--- TEXT SEGMENT Enclosed Below ---

I believe the documentation is silent on that particular issue: it's a
C language extension and ACLE makes no mention of how it should
behave.

> Can you explain to me what instructions are going to generated with your
> solution?

I'd probably load <0, 1, 2, 3, 4, 5, 6, 7> into a vector outside the
loop (as discussed slightly above):

movz w0, #7
umov v0.h[0], w0
movz w0, #6
umov v0.h[1], w0
[...]

Then the main loop body would be (with w0 some induction variable and
x1 the address):
   dup v1.h, w0
   add v1.8h, v0.8h, v1.8h
   str q1, [x1], #16

On the other side something like this might be generated if the inner
loop was unrolled (again, w0 is an induction variable, 8*i here):
    ldr q0, [x1], #16
    umov w2, v0.8h[7] // From extractelement %vec, i32 0
    cmp w0, w2
    b.ne fail
    umov w2, v0.8h[6]
    add w3, w0, #1
    cmp w2, w3
    b.ne fail

> I'm not sure if PPC is doing this way. Maybe you can prove me around this.

PPC is working on the semantics of IR as it stands and as I'm
describing. That's one of the things you seem to be proposing we
change and will be opposed.

--- End of Enclosed TEXT SEGMENT ---

In the forum reply on generated instructions, what does the poster say they would load into a vector outside the loop?

--- SOURCE INFORMATION Enclosed Below ---

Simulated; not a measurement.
{"formula": "CaIr2Al2", "space_group": "P4/mbm", "property": "Mössbauer parameters", "of": {"nucleus": "193Ir"}, "method": {"name": "r²SCAN", "program": "our DFT code", "known_error": "In our tests its isomer shifts missed 7 measured ones by 0.12 mm/s on average, of a range of 2.5, but none was in an alloy."}, "notes": ["The parameters are for atoms at rest. They are calculated with harder PAW data than usual. Velocities are for the γ ray of 73 keV. The splitting has the sign of eQVzz, for the ground level's tabulated quadrupole moment Q of +751 mb (Stone, IAEA, INDC(NDS)-0833, 2021).", "The isomer shift is against Ir metal, from the density at the nucleus by a straight line that is fitted to the measured shifts of 7 sites. So few sites make the known error itself unsure, and five of them are complex ions, which we calculated in salts of our own choice. We have compared this nucleus's splitting with measurement in only one oxide, where they agreed.", "Spin–orbit coupling is left out, which can move the gradients at and beside Ir. In our tests it moved some heavy elements' by next to nothing, and Bi's in Bi₂Se₃ by over half.", "In our repeats, our DFT code's and VASP's largest splittings of this nucleus differed by over a quarter in 8 of 34 crystals.", "Where the asymmetry is near 1, the signs and Vzz's axis say little.", "The line was fitted to shifts from −2.26 to +0.26 mm/s, so one outside that range may be further off."], "caution": "The crystal's structure or ground state is in some doubt; see the notes after the results.", "structure": {"cell": {"a": 7.496, "c": 2.881}, "sites": [["Ca", "2a", 0, 0, 0], ["Ir", "4g", 0.1517, 0.6517, 0], ["Al", "4h", 0.3602, 0.8602, 0.5]], "relaxed_in": "r²SCAN", "starting_structure": "a calculated one from the Alexandria database"}, "values": {"sites": {"Ir": {"isomer_shift_mm_per_s": 0.33}}}, "ground_state": {"method": "r²SCAN", "program": "our DFT code", "energy_above_hull_meV_per_atom": 66, "magnetic_order": "none"}, "notes_on_the_results": {"notes": ["At Ir the asymmetry is so near 1 that the quadrupole splitting and Vzz have no sign.", "By Löwdin's projections, Ir's d orbitals hold 8.23 electrons, and dxy + dx²−y² − (dxz + dyz)/2 − dz² is +0.16, with z along the axis of Vzz. These counts move charge from anions to cations, so they compare only between sites with like neighbours, and to about 0.03 electron. A positive imbalance makes Vzz more positive, but uneven p orbitals, which aren't counted, often outweigh it.", "The remaining notes are on the crystal's structure and ground state.", "Another structure of this formula, one from OQMD in space group P4/nmm, lies 34 meV per atom below the crystal."]}, "run_times": {"this_property": ["Our DFT code, r²SCAN single point with electric field gradients (10 atoms, 2,430 k-points, 800 eV cutoff): 51 s on 16 vCPUs (Intel Xeon).", "Our DFT code, r²SCAN single point with electric field gradients (10 atoms, 1,080 k-points, 800 eV cutoff): 2.3 min on 4 vCPUs (Intel Xeon).", "Our DFT code, r²SCAN single point (10 atoms, 550 k-points): 30 s on 4 vCPUs (Intel Xeon).", "Together these used 25 vCPU-minutes."]}}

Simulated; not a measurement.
{"formula": "C13H20O5", "space_group": "P2_1", "property": "Bader charges", "method": {"name": "r²SCAN+rVV10, with Bader's analysis of the density", "program": "our DFT code", "known_error": "In our tests on over 100 crystals, our DFT code's and VASP's mean charges of an element differed by 0.01 e in the median, and by about 0.3 e at most, in perchlorates, where our DFT code's match a calculation with all the electrons."}, "notes": ["Sites are numbered by element in the order of the structure's list, and are given only where an element's atoms differ by 0.05 e or more.", "A Bader charge is not an oxidation state: in a salt it's usually smaller, and in an alloy it also counts how the atoms share the space.", "Our own script averages the atoms' charges, and gives any maximum of the density on a bond between two like atoms of a non-metal or metalloid to those atoms.", "The remaining notes are on the crystal's structure and ground state.", "In a crystal of molecules, the gap in r²SCAN+rVV10 was typically 35 to 45% narrower than by G₀W₀ in our tests."], "structure": {"cell": {"a": 9.088, "b": 7.203, "c": 9.281, "beta": 97.05}, "sites": [["C", "2a", 0.0242, 0.0105, 0.3168], ["C", "2a", 0.0269, 0.8364, 0.072], ["C", "2a", 0.1125, 0.9373, 0.1982], ["C", "2a", 0.1394, 0.5, 0.7354], ["C", "2a", 0.129, 0.1509, 0.6839], ["C", "2a", 0.1835, 0.3045, 0.7886], ["C", "2a", 0.2535, 0.446, 0.2576], ["C", "2a", 0.3406, 0.6797, 0.6806], ["C", "2a", 0.3502, 0.2809, 0.8348], ["C", "2a", 0.3727, 0.3107, 0.3133], ["C", "2a", 0.389, 0.7943, 0.5578], ["C", "2a", 0.441, 0.454, 0.8823], ["C", "2a", 0.4736, 0.5727, 0.7548], ["H", "2a", 0.0087, 0.1498, 0.658], ["H", "2a", 0.0477, 0.932, 0.4178], ["H", "2a", 0.0528, 0.1553, 0.3413], ["H", "2a", 0.1617, 0.5917, 0.8292], ["H", "2a", 0.163, 0.0166, 0.7312], ["H", "2a", 0.1683, 0.0496, 0.1475], ["H", "2a", 0.1777, 0.17, 0.5831], ["H", "2a", 0.1594, 0.375, 0.1975], ["H", "2a", 0.2007, 0.8423, 0.2422], ["H", "2a", 0.2172, 0.5193, 0.3498], ["H", "2a", 0.3032, 0.7745, 0.7616], ["H", "2a", 0.2987, 0.8831, 0.5094], ["H", "2a", 0.2981, 0.545, 0.1851], ["H", "2a", 0.3353, 0.2122, 0.3929], ["H", "2a", 0.3603, 0.1806, 0.9236], ["H", "2a", 0.3874, 0.5375, 0.9597], ["H", "2a", 0.3984, 0.2149, 0.7452], ["H", "2a", 0.425, 0.7027, 0.4744], ["H", "2a", 0.4525, 0.909, 0.0603], ["H", "2a", 0.4837, 0.983, 0.327], ["O", "2a", 0.1129, 0.2804, 0.9222], ["O", "2a", 0.0818, 0.8048, 0.9616], ["O", "2a", 0.2225, 0.5618, 0.6239], ["O", "2a", 0.4154, 0.2075, 0.1961], ["O", "2a", 0.4933, 0.4133, 0.3844]], "relaxed_in": "r²SCAN+rVV10", "starting_structure": "a measured one from the Crystallography Open Database"}, "values": {"mean_charges_e": {"C": 0.39, "H": 0.03, "O": -1.15}, "charges_of_unlike_sites_e": {"C1": 0.02, "C2": 1.63, "C3": -0.03, "C4": 0.51, "C5": -0.02, "C6": 0.42, "C7": -0.02, "C8": 0.53, "C9": 0.01, "C10": 1.02, "C11": 0.48, "C12": 0.02, "C13": 0.48, "H1": 0.02, "H2": 0.01, "H3": 0.02, "H4": 0.08, "H5": 0.04, "H6": 0.1, "H7": 0.02, "H8": 0.07, "H9": 0.04, "H10": 0.04, "H11": 0.03, "H12": 0.02, "H13": 0.02, "H14": 0.01, "H15": 0.06, "H16": 0.01, "H17": 0.02, "H18": 0.05, "H19": 0.03, "H20": 0.01, "O1": -1.13, "O2": -1.25, "O3": -1.13, "O4": -1.12, "O5": -1.13}, "mean_basin_volumes_Å3": {"C": 7.2, "H": 6.6, "O": 14.9}}, "ground_state": {"method": "r²SCAN+rVV10", "program": "our DFT code", "energy_above_hull_meV_per_atom": 170, "magnetic_order": "none"}, "notes_on_the_results": {"notes": ["The remaining notes are on the crystal's structure and ground state.", "Its volume ends 6% smaller than in the measured structure from which it began. The calculation leaves out thermal and zero-point expansion."]}, "run_times": {"this_property": ["Our DFT code, r²SCAN+rVV10 single point with Bader charges (76 atoms, 75 k-points): 47 s on 16 vCPUs (AMD EPYC)."]}}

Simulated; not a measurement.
{"material": "P-62m Yb₃Si₅(10-10) on P6₃/mmc MnSb(10-11)", "family": "joints between two conductors", "design": {"substrate": "MnSb", "film": "Yb3Si5", "fit": 1}, "method": "Our DFT code. r²SCAN+rVV10 with PAW at 480 eV and a dipole correction, on two stoichiometric slabs that meet at one interface, in vacuum. Each slab is about 12 Å thick. The learned potential PET-MAD, with D3, thins the strained film, relaxes each slab's far face, and searches the placings of a few stored endings. It moves a magnetic metal, and some other magnets, only as a whole, and those thin as a usual metal does. For up to three pairs of endings, DFT then relaxes up to 6 Å on each side of the interface, with the rest of the film rigid, and the same atoms of each slab alone. The values are those of the pair with the highest work of separation less the cost of its two cuts, which is the potential's less what the bare slabs gain in DFT. The crystals were relaxed once beforehand in VASP's r²SCAN+rVV10, and PET-MAD ranked their faces.", "check_against_measurements": {"summary": "The works were compared with published values for 30 pairs. The 6 pairs of solid elements, whose values rest on estimated surface energies, were 0.27 J/m² off (root mean square), but the 24 of a metal on a carbide, nitride or boride, mostly measured as liquid drops and then raised by 28% (the median by which the solid metals' calculated surface energies exceed their liquids' measured surface tensions), were 1.3 J/m² too high on average, and their differences hardly beat predicting none (1.15 against 1.26 J/m²). The work functions of 41 faces, nearly all of elements, were 0.31 eV off, and 0.11 eV too low on average. Works between other compounds, and the distance, are unchecked. About a fifth of the library was added after this comparison: most of its magnets, ordered alloys and semimetals, every crystal of over 24 atoms, and those with Pr, Nd or a noble gas.", "properties": {"work of separation": {"bar": "missed, with an error in a change of 1.18 J/m², against a bar of 0.45 and 1.44 for predicting no change", "least_change_taken_as_resolved": "1.45 J/m²"}, "contact potential": {"bar": "missed, with an error in a change of 0.41 eV, against a bar of 0.30 and 0.82 for predicting no change", "least_change_taken_as_resolved": "0.45 eV"}}}, "no_result": "The electrons did not reach self-consistency.", "run_times": ["structure search with the learned potential PET-MAD and D3 (64 atoms): 117 s on 16 vCPUs (Intel Xeon).", "a step, with no result, 3 runs: 3,616 to 11,174 s each on 16 vCPUs (Intel Xeon).", "r²SCAN+rVV10 relaxation of a slab in our DFT code, 2 runs (32 atoms): 127 to 174 s each on 16 vCPUs (AMD EPYC, Intel Xeon).", "r²SCAN+rVV10 relaxation of a slab in our DFT code, 2 runs (32 atoms): 128 to 218 s each on 16 vCPUs (AMD EPYC, Intel Xeon).", "r²SCAN+rVV10 single point of a slab in our DFT code, 2 runs (32 atoms): 109 to 179 s each on 16 vCPUs (Intel Xeon).", "r²SCAN+rVV10 single point of a slab in our DFT code, 2 runs (32 atoms): 159 to 217 s each on 16 vCPUs (Intel Xeon)."]}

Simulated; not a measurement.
{"formula": "Cs2TeO4", "space_group": "Pnma", "property": "effective masses", "method": {"name": "r²SCAN without spin–orbit coupling or phonons, as the bare bands' conductivity masses, averaged over each edge's carriers at 300 K", "program": "The DFT code and BoltzTraP2 26.3.1", "known_error": "We have no test on bands as narrow as its holes', whose masses depend strongly on the functional, and whose real carriers often hop as small polarons, while in our tests the electrons' masses of 12 semiconductors were 8% off HSE06's."}, "notes": ["A carrier's mass is the harmonic mean over directions.", "The distance to the next band is the least at one k-point, among the states within 0.1 eV of the edge.", "A density-of-states mass gives the effective density of states at 300 K, and can lie under the conductivity mass where a band isn't parabolic.", "The remaining notes are on the crystal's structure and ground state.", "The gap in r²SCAN is typically 20 to 30% too narrow, by our tests."], "caution": "The crystal's structure or ground state is in some doubt; see the notes after the results.", "values": {"electron_mass_mₑ": 0.63, "electron_masses_by_direction_mₑ": {"along a": 0.58, "along c": 0.66, "along b": 0.67}, "electron_density_of_states_mass_mₑ": 0.61, "effective_density_of_conduction_states_at_300_K_per_cm3": 1.2e+19, "conduction_bottom_at": "Γ", "distance_to_the_next_conduction_band_eV": 0.5, "hole_mass_mₑ": 16, "hole_masses_by_direction_mₑ": {"along a": 8.4, "along b": 23, "along c": 41}, "hole_density_of_states_mass_mₑ": 11, "effective_density_of_valence_states_at_300_K_per_cm3": 9.6e+20, "valence_top_at": "Γ", "distance_to_the_next_valence_band_eV": 0.0}, "structure": {"cell": {"a": 8.554, "b": 6.673, "c": 11.719}, "sites": [["Cs", "4c", 0.0028, 0.25, 0.2121], ["Cs", "4c", 0.3317, 0.25, 0.9169], ["Te", "4c", 0.2799, 0.25, 0.5791], ["O", "4c", 0.1946, 0.25, 0.4361], ["O", "4c", 0.4924, 0.25, 0.5733], ["O", "8d", 0.2099, 0.0271, 0.6534]], "relaxed_in": "r²SCAN", "starting_structure": "a calculated one from the Materials Project"}, "ground_state": {"method": "r²SCAN", "program": "dft", "energy_above_hull_meV_per_atom": 0, "magnetic_order": "none"}, "notes_on_the_results": {"notes": ["The remaining notes are on the crystal's structure and ground state.", "Only estimates put some other structures of this formula higher, so one may still be lower. They rest partly on a stored DFT result in the DFT code's r²SCAN+rVV10, shifted by a fit to the scale of the DFT code's r²SCAN, and partly on a structure that a learned potential relaxed, and DFT didn't."]}, "run_times": {"this_property": ["r²SCAN single point with band energies, 5 runs (28 atoms, 18 k-points): from 13 s (bands at 24 k-points) to 63 s (bands at 320 k-points) on 16 vCPUs (AMD EPYC), summing to 3.1 min.", "BoltzTraP2, band interpolation and Boltzmann transport (28 atoms, 17 bands, 155 irreducible k-points): 4 s on 4 vCPUs (Intel Xeon).", "Together these used 50 vCPU-minutes."]}}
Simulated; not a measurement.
{"formula": "RhInSn2", "space_group": "Cmcm", "property": "plasma frequency and Fermi velocity", "method": {"name": "r²SCAN", "program": "The DFT code and BoltzTraP2 26.3.1", "known_error": "In our tests on 28 metals, its plasma frequencies missed the measured ones by 13% in the median and were mostly too high, most of all in the magnets Fe and FeSn, at 1.7 and 2.6 times the measured."}, "notes": ["BoltzTraP2 interpolated the bands from 535 irreducible k-points. The sums over the Fermi surface are at 300 K, without spin–orbit coupling. The plasma frequency is Drude's, unscreened. All electrons are taken to have one mean free path λ, which isn't calculated. Correlations that make electrons heavier are left out.", "The remaining notes are on the crystal's structure and ground state.", "r²SCAN puts grey tin, the reference for Sn, about 0.1 eV per atom too far below white tin, the metal (against the real difference in Mehl et al., arXiv:2010.07168). So a metal's formation energy can be about 0.1 eV too high for each Sn atom, as our fit to measured intermetallics also finds, with a wide scatter. That changes its energy above the hull only where elemental Sn is a competing phase."], "values": {"plasma_frequency_eV": 3.68, "rms_fermi_velocity_1e5_m_per_s": 5.52, "resistivity_times_mean_free_path_1e-16_ohm_m2": 22.6, "lowest_plasma_frequency_eV": 3.34, "highest_plasma_frequency_eV": 4.14, "resistivity_times_mean_free_path_along_best_axis_1e-16_ohm_m2": 19.7, "resistivity_times_mean_free_path_along_worst_axis_1e-16_ohm_m2": 26.0}, "structure": {"cell": {"a": 4.161, "b": 9.692, "c": 8.537}, "sites": [["Rh", "4c", 0, 0.2152, 0.25], ["In", "4c", 0, 0.9284, 0.25], ["Sn", "8f", 0, 0.356, 0.5485]], "relaxed_in": "r²SCAN", "starting_structure": "a calculated one from the Alexandria database"}, "ground_state": {"method": "r²SCAN", "program": "dft", "energy_above_hull_meV_per_atom": 127, "magnetic_order": "none"}, "notes_on_the_results": {"notes": ["The plasma frequency is 4.14 eV along a, 3.52 along c and 3.34 along b, with a root mean square of 3.68. On their own k-mesh, these sums have 0.37 states per eV and atom at the Fermi level.", "The resistivity times λ is 19.7 × 10⁻¹⁶ Ω m² along a, 23.0 along b and 26.0 along c, with a harmonic mean of 22.6."]}, "run_times": {"this_property": ["r²SCAN single point with band energies (8 atoms, 240 k-points, bands at 90 k-points): 23 s on 4 vCPUs (AMD EPYC).", "r²SCAN single point with band energies, 4 runs (8 atoms, 240 k-points): from 12 s (bands at 220 k-points) to 18 s (bands at 320 k-points) on 16 vCPUs (AMD EPYC), summing to 60 s.", "BoltzTraP2, band interpolation and Boltzmann transport, 3 runs (8 atoms): from 6 s (5 bands, 90 irreducible k-points) to 7 s (6 bands, 535 irreducible k-points) on 4 vCPUs, summing to 20 s.", "Together these used 19 vCPU-minutes."]}}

--- End of Enclosed SOURCE INFORMATION ---

OUTPUT OF THE EXERCISE ▸ <0, 1, 2, 3, 4, 5, 6, 7>